An Unchanging Blue: Selected Poems 1962-1975

An Unchanging Blue: Selected Poems 1962-1975
Author: Rolf Dieter Brinkmann
Publisher: Parlor Press
Language: English / German
Pages: 221
Size: -
Weight: 200 g
Binding: Softcover
ISBN: 978-1-60235-198-1
Price: €14.00
Product Description

Rolf Dieter Brinkmann’s radical poetics was unique in postwar German literature. His primary influences were Gottfried Benn, European modernism and the French nouveau roman. In the 1960s these influences were merged with William Carlos Williams, Frank O’Hara and Ted Berrigan (the latter two of which Brinkmann translated into German). Brinkmann’s strong affiliation with the New American Poetry provided a reverse-angle, cross-cultural perspective on one of the liveliest epochs in American letters, with a decisively German slant. His permanent confrontation with the postwar German literary establishment (reminding one at times of Jack Spicer and his place in American poetry), and his envelope-pushing experiments with language, syntax and semantics (taken to the extreme in Westwärts 1 & 2), led him further and further away from the literary scene.
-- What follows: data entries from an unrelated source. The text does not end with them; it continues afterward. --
First-principles data

ReO3-type WO$_3$, uniaxial strain ∥ [110]: -1.5%, transverse dimensions constant by PBE -> energy relative to the unstrained structure 4.000 meV atom⁻¹, uniaxial tensile stress (negative in compression) -6.263 GPa
rhombohedral HfBi$_2$NiO$_6$ (R3) by PBE+U -> net magnetization 0.20 μB/atom
Li2TaNbO6 (R3), +3.38% shear strain between [11-20] and [0001] by PBEsol -> nearest-neighbor distance averaged over all atoms 1.922 Å, shortest Nb–neighbor distance in the first coordination shell 1.880 Å, d$_{max}$ from Nb to its first coordination shell 2.137 Å
Hf5C2N3 (R-3m), +1.2% biaxial strain in the (0001) plane by PBE -> perpendicular strain ε$_⊥$ along the (0001) normal -0.700 %
tetragonal TiZrBa$_2$O$_6$ (P4/mmm), uniaxial strain ε = +0.8% along [110] by rigid-ion Morse (force field) -> volume 13.9 Å³ per atom
tetragonal CuIn$_2$ (P4/mmm), under 20 GPa by LDA (remark: doubtful) -> Fermi-surface average of v$_F$ 11.57 10⁵ m/s
Ca3WO6 (P21/c), +0.8% biaxial strain in the (001) plane by PBE (remark: doubtful) -> harmonic average of the effective mass of holes over crystal directions 3.989 mₑ
ZrN (P63/mmc), -2% uniaxial strain along [1-100] by PBE (remark: doubtful) -> Fermi-surface average of v$_F$ 4.619 10⁵ m/s
orthorhombic LaGe (Cmcm) by MACE-MPA-0 (machine-learned potential) -> volume 29.2 Å³ per atom
monoclinic NbV$_2$TiO$_8$ (C2/m), +0.5% (010) biaxial strain by PBE -> d$_{max}$ from V to its first coordination shell 2.019 Å, perpendicular strain ε$_⊥$ along the (010) normal -0.301 %
TaNbMoSi6 (P2, no. 3) by LDA (remark: doubtful: it includes the strain energy of another functional's geometry) -> ΔE$_f$ -0.57 eV/atom
antiperovskite GaFe$_3$N, ferromagnetic by r2SCAN -> net magnetization 1.24 μB/atom
tetragonal Ag$_2$NbBaSb$_4$ (P4mm) by LDA -> ΔE$_f$ -0.23 eV/atom
CoTe (P63/mmc), at 1 GPa by WC -> electronic DOS in a window of about ±0.2 eV centered on the Fermi energy 0.779 states/eV per atom, Fermi-surface average of v$_F$ 3.773 10⁵ m/s
wurtzite GaAs (P63mc) by HSE06 -> calculated band gap E$_g$ 1.28 eV [measured: GaAs (phase not stated): band gap 1.4 eV (direct, absorption edge)]
tetragonal Al$_2$CuNi (P4/mmm), -4.5% (110) biaxial strain by LDA -> calculated band gap E$_g$ 0.00 eV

His confrontational nature and volatile personality were feared at readings, and together with his huge creative output and his early death, earned him a reputation as the “James Dean of poetry,” a true enfant terrible of contemporary letters.

An Unchanging Blue provides a generous sampling of translations (with German originals) taken from ten collections of Rolf Dieter Brinkmann’s poetry published between 1962 and 1975. An extensive introduction by Mark Terrill contextualizes Brinkmann’s place in postwar German literature.